I measured these times in Firefox 78.2.0 on Windows 1909 against Dataiku 7.0.2 on a Dell Precision 7520. I measured them by selecting two datasets and clicking the join recipe button in the right-side flyout. Performance doesn't seem to change much across any of the recipes- any time a recipe needs to populate the dataset selector, I have a similar experience. I also have this issue the first time I load a flow.

Since a huge part of my workflow is creating new recipes, it would be great if the performance could be improved, and also if the results could be cached somehow and updated incrementally so that the full load only happens once. Even waiting just a few seconds each time I want to create a recipe breaks my mental flow, and on medium sized projects, I usually end up waiting so long that I lose track of what I was doing or get distracted before the load completes. For large projects, it's much better to initialize recipes through the API then navigate directly to the recipe's route than to wait for the modal to finish loading. On large projects where it doesn't run out of memory, I've waited more than 30 minutes before for a modal page to finish loading.

In general, I don't need a list of every dataset on in this modal. I've usually already selected the datasets I want before I click the new recipe button, so 90% of the time, I won't click the dataset selector anyway, so ideally it won't need to be initialized with anything but the dataset I pre-selected. But in the rare cases when I do use the dataset selector to search for a dataset, it would be nice if it worked like a server-side autocomplete search box, loading only 10-20 results into the UI component at a time as I search (and even better, with some enhanced context functionality, like letting me hover over each search result to see a preview of where in the flow that dataset is created and the dataset's full name).
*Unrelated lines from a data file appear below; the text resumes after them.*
Calculated properties

monoclinic Ta2Nb4C3 in Cm, neutral V(Nb) center (site 1 of 4), relative to the pure elements, supercell of 27 atoms by DFT (PBEsol) => energy of formation 5.03 eV
trigonal ZrSn4S7Se3 in P3m1, neutral Se(Sn) center (site 1 of 4), relative to the pure elements, supercell of 45 atoms by HSE06+D3(BJ) (remark: doubtful: it includes the strain energy of another functional's geometry) => energy of formation 2.90 eV
monoclinic Sr2Cu in C2/m, neutral O(i) center, Cu-rich limit, 36-atom supercell by HSE06 hybrid DFT (remark: doubtful: it includes the strain energy of another functional's geometry) => energy of formation -4.92 eV
rhombohedral Pb3SnSe2Te2 in R3m, neutral Sn(Se) center (next to 6 Pb), relative to the pure elements, supercell of 32 atoms by r2SCAN meta-GGA (remark: doubtful) => energy of formation 2.73 eV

DFT results

## Co4IrPd4 (Cmcm)
r2SCAN meta-GGA results
maximum local magnetic moment: 2.23 μB
volume magnetization μ_0M: 1.03 T
magnitude of the spin polarization at the Fermi level: 59 %
E(lowest non-FM order) − E(FM): 52 meV per magnetic atom

## Mo2N (Cmcm)
r2SCAN meta-GGA results
total magnetic moment per atom: 0.0 μ_B/atom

| Crystal | Symmetry | Case | Theory | Remark | Result |
|---|---|---|---|---|---|
| orthorhombic ordered Ta0.5Nb0.5Sb (100) surface | Imm2, No. 44 | 3.7 Å film | PBE | - | vacuum work function 4.80 eV |
| rhombohedral aluminum carbide | - | P at the C position (5-fold site), under +1.5% of biaxial strain in the (0001) plane, 1 in 12 | LDA | doubtful: it includes the strain energy of another functional's geometry | substitution energy E_sub 1.29 eV |
| rhombohedral Sn4As3 | R-3m, No. 166 | Si at the As position (site 1 of 2), 1 in 12 | r2SCAN | - | substitution energy E_sub 0.93 eV |
| trigonal SnSi2Ge3 (11-20) surface | P3m1, No. 156 | 6.1 Å film, hydrogen-capped | PBE | - | EA 3.04 eV |
| rhombohedral ordered Sn0.5Ge0.5Se0.5Te0.5 (11-20) surface | R3m, No. 160 | 8.3 Å film | HSE06 | - | computed bandgap 0.99 eV |
| cubic Ba2PbHfO6 | Fm-3m, No. 225 | - | PBEsol | - | E_f -2.67 eV/atom |
| C15 Au2Bi | - | Cd at the Au position, 6.25% Cd | AM05 | - | average DOS within approximately ±0.4 eV of the Fermi level 0.259 states/eV per atom |
| monoclinic ordered W0.625Mo0.375 | C2/m, No. 12 | Re at the Mo position (next to 4 Mo and 4 W), 16.7% Re | r2SCAN | - | average DOS within approximately ±0.4 eV of the Fermi level 0.497 states/eV per atom |
| Mg6SbPAs2 | Fmm2 | - | PBEsol | - | bulk modulus 46 GPa |
| orthorhombic PbSn2O3 | Pmmn, No. 59 | two-dimensional structure, 2 layers | HSE06@PBE | - | VBM depth below vacuum 4.98 eV |
| tetragonal LaC2 | I4/mmm | N substituting for C, 1 in 16 | PBEsol | - | substitution energy E_sub -1.75 eV |
| monoclinic Al5InP3As3 | Cm, No. 8 | - | PET-OMat-S (machine-learned potential) | - | polycrystalline longitudinal sound velocity 6.032 km s⁻¹; polycrystalline transverse sound velocity 3.421 km s⁻¹; Debye temperature ΘD from the average sound velocity 398.0 K |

First-principles data

ullmannite-type IrSbSe in P213
functional: SCAN
remark: doubtful: it includes the strain energy of another functional's geometry
formation energy: -0.51 eV per atom

LuNiSiN in P4/nmm
functional: GGA-PBEsol
formation energy: -1.19 eV per atom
cubic PbRuO$_{3}$ (Pm$\bar{3}$m, No. 221) by MACE-MPA-0 (machine-learned potential) → ΔE$_{f}$ -1.04 eV per atom
monoclinic Mo$_{6}$C$_{5}$ (C2/m, No. 12) by DFT (PBE) → ΔE$_{f}$ -0.03 eV per atom
monoclinic Mn2TiMoO7 (Cm, no. 8) by DFT (PBEsol) → ΔE$_{f}$ -2.10 eV per atom
orthorhombic Ta$_{2}$O$_{5}$ (Pmmn, No. 59) by revPBE (remark: doubtful: it includes the strain energy of another functional's geometry) → ΔE$_{f}$ -2.71 eV per atom [experiment: Ta2O5 (phase not stated): formation enthalpy = -2090 kJ/mol (298 K)]
orthorhombic Au$_{4}$GeSiSb$_{4}$ (Amm2, No. 38) by DFT (PBE) (remark: doubtful: it includes the strain energy of another functional's geometry) → ΔE$_{f}$ 0.15 eV per atom
rhombohedral FeNiSi$_{4}$ (R$\bar{3}$m, No. 166) by DFT (PBEsol) → ΔE$_{f}$ -0.48 eV per atom
orthorhombic PdNi (Pmmn, No. 59), ferromagnetic by DFT (r2SCAN) (remark: doubtful: it includes the strain energy of another functional's geometry) → ΔE$_{f}$ 0.04 eV per atom
tetragonal ScOBiS$_{2}$ (P4/nmm, No. 129) by DFT (PBE) (remark: doubtful: it includes the strain energy of another functional's geometry) → ΔE$_{f}$ -1.53 eV per atom
delafossite CuAlO$_{2}$ (R$\bar{3}$m, No. 166) by MACE-MPA-0 (machine-learned potential) → ΔE$_{f}$ -2.21 eV per atom
tetragonal La$_{2}$ScAlO$_{6}$ (P4/mbm, No. 127) by SevenNet-l3i5 (machine-learned potential) → ΔE$_{f}$ -3.38 eV per atom
tetragonal CsKPb$_{2}$I$_{6}$ (P4/mmm, No. 123) by DFT (LDA) (remark: doubtful: it includes the strain energy of another functional's geometry) → ΔE$_{f}$ -1.20 eV per atom
rhombohedral HfMoCSi (R3m, No. 160) by PET-OMat-S (machine-learned potential) → ΔE$_{f}$ -0.39 eV per atom
Hf3Zr2N5 (C2/m) by DFT (PBEsol) (remark: doubtful: it includes the strain energy of another functional's geometry) → ΔE$_{f}$ -1.96 eV per atom
rhombohedral Ga$_{2}$NP (R3m, No. 160) by DFT (PBE) → ΔE$_{f}$ -0.18 eV per atom
Zn2SeTe (Pm) by DFT (PBE) (remark: doubtful: it includes the strain energy of another functional's geometry) → ΔE$_{f}$ -0.49 eV per atom
monoclinic ordered PbGe$_{0.5}$Si$_{2.5}$ (Cm, No. 8) by LAK (remark: doubtful: it includes the strain energy of another functional's geometry) → ΔE$_{f}$ 0.34 eV per atom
{"formula": "La2Ni2Ga", "sg": "Cmmm", "case": "(110) surface, 11.3 Å film", "xc": "r2SCAN meta-GGA", "calculated bandgap [eV]": 0.00}
{"formula": "Sc4C2SbTe", "sg": "P-6m2", "case": "(11-20) face, 8.6 Å film", "xc": "TM", "calculated bandgap [eV]": 0.00}
{"formula": "HfAu5", "sg": "Cmmm", "case": "(100) face, 13.0 Å film", "xc": "HSE06 hybrid DFT", "calculated bandgap [eV]": 0.00}
{"formula": "In3As2Sb", "sg": "Cmc21", "xc": "r2SCAN-L", "calculated bandgap [eV]": 0.00}
{"formula": "SrCuZn", "sg": "P-62m", "xc": "BEEF-vdW", "calculated bandgap [eV]": 0.00}
{"formula": "Sr2CaZn9", "sg": "C2/m", "case": "(100) surface, 13.5 Å film", "xc": "HISS", "calculated bandgap [eV]": 0.00}
{"formula": "FePt4Pd", "sg": "P4/mmm", "case": "(101) face, 10.6 Å film", "xc": "HSE06 hybrid DFT", "calculated bandgap [eV]": 0.00}
{"formula": "Ag2SiTe3", "sg": "Cc", "case": "(010) face, 19.9 Å film", "xc": "HISS+SOC", "calculated bandgap [eV]": 1.17}
{"formula": "ordered IrIn0.2Ga0.8", "sg": "P4/mmm", "xc": "HISS", "calculated bandgap [eV]": 0.00}
{"formula": "Sn3Si2", "sg": "Imma", "xc": "optB86b-vdW", "calculated bandgap [eV]": 0.00}
{"formula": "IrRhNi2Al4", "sg": "P4/mmm", "case": "(110) surface, 8.3 Å film", "xc": "DFT (PBEsol)", "calculated bandgap [eV]": 0.00}
{"formula": "ZrRhAs", "sg": "P-62m", "xc": "HSEsol", "calculated bandgap [eV]": 0.00}
{"formula": "Cu2Zn3HgB2Se8", "sg": "C2", "xc": "evGW0@r2SCAN", "calculated bandgap [eV]": 1.36}
{"formula": "Pt2Pd2Sn", "case": "(100) film, about 9 Å thick ({100} on the underlying tetragonal axes), with Ni for the outermost Pd", "xc": "HSE06 hybrid DFT", "calculated bandgap [eV]": 0.00}
{"formula": "ScInS3", "sg": "Cmc21", "xc": "HSE06+D3", "calculated bandgap [eV]": 2.82}
{"formula": "MgIrAgIn", "sg": "F-43m", "xc": "HSE06 hybrid DFT", "calculated bandgap [eV]": 0.00}
{"formula": "InSbTe2", "sg": "R3m", "case": "(11-20) face, 10.7 Å film", "xc": "r2SCAN meta-GGA", "calculated bandgap [eV]": 0.55}
{"formula": "SrCuSn2", "sg": "Cmcm", "case": "(001) face, 6.8 Å film", "xc": "HSE06 hybrid DFT", "calculated bandgap [eV]": 0.00}
{"formula": "CaMg2CdTe2Se2", "sg": "I4/mmm", "xc": "r2SCAN meta-GGA", "calculated bandgap [eV]": 1.08}
{"formula": "SrRhNiGa2", "sg": "I-4m2", "xc": "HSE06 hybrid DFT", "calculated bandgap [eV]": 0.00}
{"formula": "Ga5NPAs3", "sg": "Cm", "case": "(010) surface, 3.8 Å film", "xc": "HSE06 hybrid DFT", "calculated bandgap [eV]": 2.77}
{"formula": "orthorhombic CsAgCl2", "xc": "DFT-LDA", "calculated bandgap [eV]": 2.04, "lab value": "band gap = 4.17 eV (powder, UV-vis absorption)"}
{"formula": "PbMn2Cl6", "sg": "P-31m", "case": "(11-20) face, 12.9 Å film", "xc": "HISS", "calculated bandgap [eV]": 4.79}
{"formula": "Ti3FeRh2", "sg": "P4/mmm", "case": "(110) face, 8.2 Å film", "xc": "HSE06 hybrid DFT", "calculated bandgap [eV]": 0.00}
{"formula": "Mg3Y3Cu2Ga", "sg": "P-62m", "case": "(10-10) face, 12.9 Å film", "xc": "HSE06 hybrid DFT", "calculated bandgap [eV]": 0.00}
{"formula": "RuIr", "sg": "Pmma", "case": "(001) face, 18.8 Å film", "xc": "HISS", "calculated bandgap [eV]": 0.00}
{"formula": "LiYbPb", "case": "(11-20)-oriented slab, about 10 Å thick, with Na for the outermost Li", "xc": "HSE06 hybrid DFT", "calculated bandgap [eV]": 0.00}
{"formula": "MnPt2Pd6", "sg": "C2/m", "xc": "HISS", "remark": "not the ground state", "calculated bandgap [eV]": 0.00}
{"formula": "Mg4N2HF", "sg": "Imma", "xc": "LDA (VWN)", "calculated bandgap [eV]": 1.49}
{"formula": "MgRuGa", "sg": "Amm2", "xc": "DFT-LDA", "calculated bandgap [eV]": 0.00}
{"formula": "Mg2Pd3Sn3", "sg": "P63/mcm", "xc": "HSE06 hybrid DFT", "calculated bandgap [eV]": 0.00}
{"formula": "TeSe2", "sg": "R-3m", "case": "sheet, 3 layers", "xc": "HISS", "calculated bandgap [eV]": 0.79}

Calculated properties

| Formula | Symmetry | Case | Method | Remark | Result |
|---|---|---|---|---|---|
| Mg7ZnO8 | P2/m | -1.5% biaxial strain in the (010) plane | PBE | - | average volume per atom 9.4 Å³/atom |
| Sn4S5Se3 | Cm, No. 8 | ε_biax = -2.4% in the (001) plane | PBEsol | doubtful: the gap is so narrow that the bands may be inverted | harmonic average of the effective mass of holes over crystal directions 0.626 mₑ |
| Ba2AlTaO6 | P4/mmm | -1% biaxial strain in the (100) plane | vdW-DF-C09 | - | CBM effective mass 0.40 mₑ |
| LiFeP | P4/nmm | +1.5% uniaxial strain along [001] | PET-MAD-S 1.6 (machine-learned potential) | - | strain energy 0.878 meV atom⁻¹; uniaxial tensile stress (negative in compression) 1.406 GPa |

First-principles data

ScGaS3 (P3m1), sheet, 1 layer
functional: PET-OMat-S+D3(BJ) (machine-learned potential)
formation energy: -1.33 eV/atom

tetragonal Fe1 Pb4 Pd1 (I422)
functional: DFT-PBE
density of states within about 0.4 eV of the Fermi level: 0.751 states/eV per atom
spin polarisation near the Fermi level: -39.97 %
largest spin moment on one atom: 2.559 μB

orthorhombic silver bismuth tetraiodide (Imma)
functional: PET-MAD-S 1.6+D3(BJ) (machine-learned potential)
volume: 37.6 Å³/atom

trigonal Nb1 S1 Se1 (P3̄m1), two-dimensional (2D) nanosheet, 4 layers
functional: optB88-vdW
work function: 5.86 eV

Another issue to consider is that dataset names usually overflow the result length of the dataset selector, so typically the results can't be distinguished anyway. While the left-right visual flow of this modal definitely keeps the input-output UX clear, it constrains the available space well below the amount needed to display useful information. Since the immediate next step after the recipe is created is to be routed to that recipe's view, maybe just taking me directly to that recipe's view where I can then define the output dataset (and make changes to the input datasets if needed) would speed up my flow the most. In any case, with the current UI, if for some reason I do need to use the dataset selector in the recipe creation modal, since the results overflow the space and can't be distinguished, I have to open another tab, find the specific dataset I want in the flow, and copy its exact name to paste back into the dataset selector.

I'd love to see a performance improvement on this! For most of my projects, a performance fix here would be the make the biggest contribution to overall project development speed.